All but the most recent version of the mobile application for Yahoo’s popular fantasy football service are vulnerable to a session hijack attack in which an unauthenticated person could remotely change team lineups, post messages and perform other mischief on behalf of the legitimate user.

Developers can create session hijack vulnerabilities by failing to correctly implement session tokens or – as is the case here – by implementing weak session tokens that remain valid for too long. Attackers can exploit session hijack vulnerabilities in a number of ways ranging from the simple – stealing an unencrypted cookie as it travels from an app to a server – to the incredibly complicated.

“One of the most common security mistakes made during the development of mobile web applications is related to session management,” said Dan Kuykendall, the researcher that uncovered this bug.

Kuykendall, the co-CEO and CTO of the application security firm NT OBJECTives,  explained in a video that Yahoo’s fantasy football service has a Web application that users can log into online. This service communicates with a Yahoo database that does all the real computing work for the fantasy football leagues. The Web app, Kuykenbdall claims, is pretty secure.

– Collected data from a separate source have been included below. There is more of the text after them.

RbKTl2In4Te4 (C2/m)

This crystal was built from KTlAu2Te2 (P-3m1) by replacing 50% of the K by Rb in an ordered pattern, then replacing Au by In.

Structure relaxed by PBEsol in our DFT code. Relaxed separately: the machine-learned potential SevenNet-l3i5.

Computing times, on virtual CPUs of a shared AMD EPYC server
Method | k-points | One run
PBEsol (our DFT code) | 7×4×7 | 2.4 min on 1 CPU
rMGGAC (VASP) | 7×4×7 | not given
HSE06 (VASP) | 4×3×4 | not given
SevenNet-l3i5 | n/a | under 1 s on 1 CPU
One run is the wall time to compute the 12-atom cell from scratch, at fixed geometry with those k-points, plus any analysis of its bands, orbitals and charges, which differs between methods.

The cell's proportions changed by 60% as it relaxed. A machine-learned potential finds that this structure, once disturbed, distorts and gains at least 18 meV per atom. The density of states is a broadened average over interpolated bands, and can be 20% or more from the value at the Fermi level itself.

The crystal is monoclinic (C2/m). Its primitive cell in extended XYZ format, in Å:
12
Lattice="-5.5342 0 0 0 9.7472 -0.023 2.7671 -4.8544 -7.2654" pbc="T T T"
Rb 0 0 0
K -2.767 4.874 -0.011
Te -2.767 8.101 -2.074
Te 0 3.259 -2.001
Te 0 -3.208 -5.214
Te -2.767 1.634 -5.287
In -2.767 -1.595 -5.168
In 0 3.277 -5.095
In 0 6.488 -2.121
In -2.767 1.616 -2.193
Tl -2.767 4.919 -3.635
Tl 0 -0.027 -3.653

Property | Method and value
Formation energy (eV/atom) | PBEsol gives −0.346, SevenNet-l3i5 gives −0.391
Volume per atom (Å³) | PBEsol gives 32.71, SevenNet-l3i5 gives 36.11
Bulk modulus (GPa) | SevenNet-l3i5 gives 15
Density of states within 0.4 eV of E_F (states/eV per atom) | PBEsol gives 0.26
Highest phonon at Γ (cm⁻¹) | PBEsol gives 112, SevenNet-l3i5 gives 91

It has no band gap in PBEsol. r2SCAN in our DFT code has no result, as its relaxation didn't settle in 14 steps. The hybrid HISS in our DFT code has no result, as its relaxation didn't settle in 14 steps.

At 0 K, PBEsol finds a vibration that is very soft or unstable.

Mn2Co4AlSn (R-3m)

Mn2Co4AlSn was derived from Mn2Co4AlGe (R-3m; itself a constructed crystal) by replacing Ge by Sn.

How was it computed?
Our DFT code relaxed the cell in r2SCAN, with our DFT code's soft PAW datasets, plane waves to 500 eV, Gaussian smearing of 0.1 eV. A copy was also relaxed with the hybrid HSE06 (our DFT code) and PBEsol (our DFT code).

Computing times, on virtual CPUs of a shared AMD EPYC server
Method | k-points | One run
r2SCAN (our DFT code) | 11×11×11 | 2.1 min on 2 CPUs
PBEsol (our DFT code) | 11×11×11 | 2.7 min on 1 CPU
r2SCAN (our DFT code, second run) | 11×11×11 | 72 s on 2 CPUs
HSE06 (our DFT code) | 9×9×9 | 72 s on 16 CPUs
RPA@PBEsol (VASP) | n/a | not given
PBEsol+DMFT (w2dynamics) | 10×10×10 | not given
One run is the wall time to compute the 8-atom cell from scratch, at fixed geometry with those k-points, plus any analysis of its bands, orbitals and charges, which differs between methods. The RPA's time for a cell covers about twenty starts of its program, on the primitive cell and several k-meshes, which count as one run. DMFT's k-points and times are for primitive cells, which can have fewer atoms, and one run covers its bands and all the iterations of its loop.

r2SCAN tends to overstate a metal's moments. The formation energy's elemental references include antiferromagnetic fcc Mn. HSE06 tends to make a metal's bands too wide and its moments too large, so a GGA is often nearer to measurement. Bulk Mn2Co4AlSn was computed with parallel spins. At its relaxed geometry under PBEsol, one antiparallel start ends about 60 meV per magnetic atom higher, and no other order was tried.

Where are the atoms?
The crystal is trigonal (R-3m). Its primitive cell in POSCAR format:
Mn2Co4AlSn
1.0
-2.0525 3.555 0
2.0525 3.555 0
2.0525 -1.185 -6.7349
Al Mn Co Sn
1 2 4 1
Direct
0 0 0
0.4936 0.2532 0.2404
0.5064 0.7468 0.7596
0.7571 0.1214 0.6357
0.2429 0.8786 0.3643
0.255 0.3725 0.8824
0.745 0.6275 0.1176
0 0.5 0.5

What is known of its stability?
At 0 K, PBEsol finds no imaginary vibration at the zone centre. The RPA's numerical error is about 5 meV per atom in a crystal with a clear gap and 15 in one without (40 in a magnetic metal), or at times three times that, so it doesn't resolve smaller differences. Its formation energies count from magnetic elements whose own energies can be 0.1 to 0.2 eV per atom off. In RPA@PBEsol (VASP), at the r2SCAN geometry and so with some strain energy, this crystal's formation energy from the elements is −0.210 eV/atom.

What does the calculation predict?
Property | Method and value
Formation energy (eV/atom) | r2SCAN gives −0.256, PBEsol gives −0.219
Spin moment per atom (μB) | r2SCAN gives 1.18, HSE06 gives 1.83, PBEsol gives 1.13
Volume per atom (Å³) | r2SCAN gives 12.29, PBEsol gives 12.00
Bulk modulus (GPa) | r2SCAN gives 178, PBEsol gives 203

It has no band gap in r2SCAN, and the states at the Fermi level are mainly Co d and Mn d. It has none in HSE06 either. Dynamical mean-field theory (PBEsol+DMFT in w2dynamics; U = 7.3 eV and J = 0.88 eV on Co d; U = 6 eV and J = 0.76 eV on Mn d) describes the paramagnet at 600 K. Such results depend on U and J. The paramagnet is a bad metal, in which d electrons of Mn scatter too strongly to form quasiparticles, so it has no mass enhancement. It has unscreened d moments of up to 3.4 μB.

Zr4AgAu3Zn8 (Imm2)

This crystal was modelled from ZrAuZn2 (Cmcm; itself a constructed crystal) by replacing 25% of the Au by Ag in an ordered pattern.

r2SCAN: meta-GGA DFT (our DFT code), gave the structure
HSE06: hybrid DFT (our DFT code), relaxed for itself
PBEsol: plane-wave DFT (our DFT code), relaxed for itself
PET-OMAD-S: machine-learned potential, relaxed for itself

Computing times, on virtual CPUs of a shared AMD EPYC server
Method | k-points | One run
r2SCAN (our DFT code) | 7×7×7 | 4.1 min on 2 CPUs
r2SCAN (VASP) | 7×7×7 | not given
PBEsol (our DFT code) | 7×7×7 | 4.1 min on 1 CPU
r2SCAN+rVV10+SOC (our DFT code) | 7×7×7 | 2 min on 8 CPUs
HSEsol (our DFT code) | 7×7×7 | 1.8 min on 16 CPUs
HSE06 (our DFT code) | 7×7×7 | 4.2 min on 16 CPUs
PET-OMAD-S | n/a | under 1 s on 1 CPU
One run is the wall time to compute the 16-atom cell from scratch, at fixed geometry with those k-points, plus any analysis of its bands, orbitals and charges, which differs between methods.

HSE06 tends to make a metal's bands too wide and its moments too large, so a GGA is often nearer to measurement. The density of states is a broadened average over interpolated bands, and can be 20% or more from the value at the Fermi level itself.

The crystal is orthorhombic, Imm2 (No. 44), with a = 6.360 Å, b = 8.735 Å, c = 9.755 Å. Its sites are Zn 4c (0.289, 0, 0.912), 4c (0.213, 0, 0.412), 8e (0.290, 0.250, 0.088); Zr 2b (0, 1/2, 0.136), 2a (0, 0, 0.136), 4d (0, 0.248, 0.865); Ag 2b (1/2, 0, 0.172); Au 2a (0, 0, 0.676), 4d (0, 0.249, 0.324).

Property | Method and value
Formation energy (eV/atom) | r2SCAN gives −0.367, HSE06 gives −0.346, PBEsol gives −0.360, PET-OMAD-S gives −0.376
Volume per atom (Å³) | r2SCAN gives 16.94, HSE06 gives 17.22, PBEsol gives 16.54, PET-OMAD-S gives 16.47
Bulk modulus (GPa) | PET-OMAD-S gives 118
Density of states within 0.4 eV of E_F (states/eV per atom) | r2SCAN gives 0.45, HSE06 gives 0.38, PBEsol gives 0.48

It has no band gap in r2SCAN. It has none in HSEsol or HSE06 either.

At 0 K, PET-OMAD-S finds no imaginary vibration in a supercell of 32 atoms.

However, the mobile app routes its communications through an application programming interface before it accesses Yahoo’s fantasy football database. Kuykenbdall explains in the video that the mobile applications produce data when a user interacts with the app. This information then goes to the API where it is reorganized and sent along to the Yahoo database. At the same time, the API is constantly checking in on the app and pulling information from it. As it turns out, all the traffic between the app and the API travels in plain text, failing to employ secure sockets layer (SSL) or any other encryption.

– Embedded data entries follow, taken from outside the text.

Hexagonal CaZnGe from first principles

The starting structure is a calculated one from the Open Quantum Materials Database.

Method
PBEsol: plane-wave DFT (VASP), gave the structure
MACE-MPA-0: machine-learned potential, relaxed for itself

Computing times, on virtual CPUs of a shared Intel Xeon server
Method | k-points | One run
PBEsol (VASP) | 9×9×3 | 2.9 min on 1 CPU
r2SCAN (VASP) | 9×9×3 | 6.3 min on 2 CPUs
MACE-MPA-0 | n/a | under 1 s on 1 CPU
One run is the wall time to compute the 9-atom cell from scratch, at fixed geometry with those k-points, plus any analysis of its bands, orbitals and charges, which differs between methods.

The density of states is a broadened average over interpolated bands, and can be 20% or more from the value at the Fermi level itself.

Structure
The crystal is hexagonal (P-6m2). Its primitive cell in POSCAR format:
CaZnGe
1.0
4.2143 0 0
-2.1071 3.6497 0
0 0 12.4552
Ca Zn Ge
3 3 3
Direct
0 0 0
0 0 0.3347
0 0 0.6653
0.3333 0.6667 0.5
0.6667 0.3333 0.1656
0.6667 0.3333 0.8344
0.6667 0.3333 0.5
0.3333 0.6667 0.1727
0.3333 0.6667 0.8273

Properties
Property | Method and value
Formation energy (eV/atom) | PBEsol gives −0.535, MACE-MPA-0 gives −0.520
Volume per atom (Å³) | PBEsol gives 21.29, MACE-MPA-0 gives 22.19
Bulk modulus (GPa) | PBEsol gives 56, MACE-MPA-0 gives 46
Density of states at E_F (states/eV per atom) | PBEsol gives 0.27
Shear modulus (GPa) | PBEsol gives 40, MACE-MPA-0 gives 31
Debye temperature from elasticity (K) | PBEsol gives 350, MACE-MPA-0 gives 308
Highest phonon at Γ (cm⁻¹) | PBEsol gives 243, MACE-MPA-0 gives 210

It has no band gap in PBEsol, and the states at the Fermi level are mainly Ge p, Ca d and Zn p.

Stability
At 0 K, PBEsol finds no imaginary vibration at the zone centre.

Crystal record: Sr2ZrPbO6 (Fm-3m)

Sr2ZrPbO6 was derived from Sr2ZrSnO6 (Fm-3m) by replacing Sn by Pb.

PBEsol: plane-wave DFT (our DFT code), gave the structure
HSE06@PBE: hybrid DFT (GPAW), at the PBEsol geometry
MACE-MPA-0: machine-learned potential, relaxed for itself

Computing times, on virtual CPUs of a shared Intel Xeon (Granite Rapids) server
Method | k-points | One run
PBEsol (our DFT code) | 6×6×6 | 11 s on 1 CPU
r2SCAN (our DFT code) | 6×6×6 | 23 s on 1 CPU
HSE06@PBE (GPAW) | 3×3×3 | not given
MACE-MPA-0 | n/a | under 1 s on 1 CPU
One run is the wall time to compute the 10-atom cell from scratch, at fixed geometry with those k-points, plus any analysis of its bands, orbitals and charges, which differs between methods.

A machine-learned potential finds that this structure, once disturbed, distorts and gains at least 66 meV per atom. The HSE06@PBE k-mesh misses a band edge, which was reached by a step of 0.51 eV along the PBEsol bands. Spin-orbit coupling is left out of the properties listed below, though the crystal holds Pb.

The crystal is cubic (Fm-3m). Its primitive cell in extended XYZ format, in Å:
10
Lattice="0 4.1722 4.1722 4.1722 0 4.1722 4.1722 4.1722 0" pbc="T T T"
O 2.121 4.172 4.172
O 6.223 4.172 4.172
O 4.172 2.121 4.172
O 4.172 6.223 4.172
O 4.172 4.172 2.121
O 4.172 4.172 6.223
Sr 2.086 2.086 2.086
Sr 6.258 6.258 6.258
Zr 4.172 4.172 4.172
Pb 0 0 0

At 0 K, PBEsol finds it unstable, with imaginary vibration at the zone centre (down to 191i cm⁻¹).

Property | PBEsol | HSE06@PBE | MACE-MPA-0
Band gap (eV) | 2.72 | 4.47 | n/a
Formation energy (eV/atom) | −2.509 | n/a | −2.565
Volume per atom (Å³) | 14.53 | n/a | 15.20
Bulk modulus (GPa) | 146 | n/a | 138
Harmonic-mean electron mass (m_e) | 0.379 | n/a | n/a

In PBEsol the gap is indirect; the valence edge is mainly O p; the conduction edge is mainly Pb s, O p and Zr d.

Kuykendall told Threatpost in a phone interview that Yahoo has implemented a new API that uses SSL in the most recent version of its application, but users of old versions remain vulnerable to exploit because Yahoo has not disabled the old, API. Disabling the vulnerable API would render outdated versions of the app useless and compel most users to update to the newest version. Beyond these, there are a number of third-party fantasy football apps that use the same API and are likely vulnerable to attack as well.

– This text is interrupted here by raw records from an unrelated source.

Crystal record: GaAl2C (R-3m)

The starting structure is a calculated one from the Alexandria database (agm001951911).

Method
Our DFT code relaxed the cell in r2SCAN, with our DFT code's soft PAW datasets, plane waves to 500 eV, Gaussian smearing of 0.1 eV. A copy was also relaxed with the hybrid HSE06 (our DFT code) and PBEsol (our DFT code).

Computing times, on virtual CPUs of a shared AMD EPYC server
Method | k-points | One run
r2SCAN (our DFT code) | 14×14×14 | 49 s on 1 CPU
r2SCAN (VASP) | 14×14×14 | not given
PBEsol (our DFT code) | 14×14×14 | 30 s on 1 CPU
LAK (VASP) | 14×14×14 | not given
MS0 (VASP) | 14×14×14 | not given
HSE06 (our DFT code) | 11×11×11 | 24 s on 6 CPUs
RPA@r2SCAN (VASP) | n/a | not given
One run is the wall time to compute the 4-atom cell from scratch, at fixed geometry with those k-points, plus any analysis of its bands, orbitals and charges, which differs between methods. The RPA's time for a cell covers about twenty starts of its program, on the primitive cell and several k-meshes, which count as one run.

A machine-learned potential finds that this structure, once disturbed, distorts and gains at least 27 meV per atom. The formation energy's elemental references include diamond-cubic C. HSE06 tends to make a metal's bands too wide and its moments too large, so a GGA is often nearer to measurement. The density of states is a broadened average over interpolated bands, and can be 20% or more from the value at the Fermi level itself.

Structure
The crystal is trigonal (R-3m). Its primitive cell in fractional coordinates:
a, b, c = 3.111, 3.111, 7.216 Å; α, β, γ = 90°, 102.45°, 120°
C 0 0.5 0.5
Al 0.2359 0.118 0.3539
Al 0.7641 0.882 0.6461
Ga 0 0 0

Properties
Property | Method and value
Formation energy (eV/atom) | r2SCAN gives −0.052, HSE06 gives −0.039, PBEsol gives 0.010
Volume per atom (Å³) | r2SCAN gives 14.65, HSE06 gives 14.66, PBEsol gives 14.55
Bulk modulus (GPa) | r2SCAN gives 112, PBEsol gives 109
Density of states at E_F (states/eV per atom) | r2SCAN gives 0.11, HSE06 gives 0.10, PBEsol gives 0.12
Shear modulus (GPa) | r2SCAN gives 60, PBEsol gives 48
Highest phonon at Γ (cm⁻¹) | HSE06 gives 592, PBEsol gives 589

It has no band gap in r2SCAN, and the states at the Fermi level are mainly Ga p. It has none in HSE06 either.

Stability
At 0 K, PBEsol finds no imaginary vibration at the zone centre, though the machine-learned potential MACE-MPA-0 finds almost no stiffness against one strain. The RPA's numerical error is about 5 meV per atom in a crystal with a clear gap and 15 in one without, or at times three times that, so it doesn't resolve smaller differences. In RPA@r2SCAN (VASP), at the r2SCAN geometry, this crystal's formation energy from the elements is −0.094 eV/atom.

Orthorhombic LaSrBi from first principles

This crystal was built from BaSrBi (Imm2; itself made from Sr2Bi by substitution) by replacing Ba by La.

We optimised the atoms and lattice with plane-wave PBEsol in VASP, keeping the symmetry. For comparison we relaxed it with the machine-learned potential PET-MAD-S 1.6.

Computing times, on virtual CPUs of a shared server
Method | k-points | One run
PBEsol (VASP) | 7×7×7 | 5.7 min on 2 CPUs
PET-MAD-S 1.6 | n/a | under 1 s on 1 CPU
One run is the wall time to compute the 6-atom cell from scratch, at fixed geometry with those k-points, plus any analysis of its bands, orbitals and charges, which differs between methods.

The density of states is a broadened average over interpolated bands, and can be 20% or more from the value at the Fermi level itself.

Property | Method and value
Formation energy (eV/atom) | PBEsol gives −0.676, PET-MAD-S 1.6 gives −0.835
Volume per atom (Å³) | PBEsol gives 35.02, PET-MAD-S 1.6 gives 35.88
Bulk modulus (GPa) | PET-MAD-S 1.6 gives 39
Density of states at E_F (states/eV per atom) | PBEsol gives 1.12

It has no band gap in PBEsol.

At 0 K, PET-MAD-S 1.6 finds no imaginary vibration in a supercell of 24 atoms.

Orthorhombic, Imm2 (No. 44), with a = 4.785 Å, b = 4.895 Å, c = 17.940 Å
Sr 2b (1/2, 0, 0.4992), 2a (0, 0, 0.6779)
La 2b (0, 1/2, 0.4991), 2a (0, 0, 0.3242)
Bi 2a (0, 0, 0.8628), 2a (0, 0, 0.1368)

Beyond that, the communications were protected by a single, simple session token that was valid for the entire season.

“Once the session token is stolen,” Kuykenbdall says in a video, “anybody can now impersonate this user.”

Using this long-lasting session token, an attacker could log in and out of user accounts and shuffle players around, replacing productive players with unproductive or injured ones in order to gain a competitive advantage.

“Imagine a scenario where the hacker provides WiFi access on draft day and steals everyone’s session tokens,” said Kuykendall. “During the season, he can then change the lineup of his opponents whenever he wants to ensure a win for the week.”

Specifically, there are three broad weaknesses in Yahoo’s application that offered Kuykendall an opportunity to exploit it: the API, of course, failed to use SSL; the session token, which was actually just a static session cookie rather than a more secure private, session-specific token, was valid for the entire season; and requests from the application included full SQL statements that could quite obviously give an attacker a new avenue of attack with SQL injections.

“Mobile web applications store information about the client, like a secret encoder ring, and the server stores all the secret decoder rings,” Kuykendall says, describing session tokens. “If the server recognizes the secret, it knows the request is valid. When using shared secrets, developers must be sure both the client and server know the value, and that once the secret token is given to the client, it is never again transmitted.”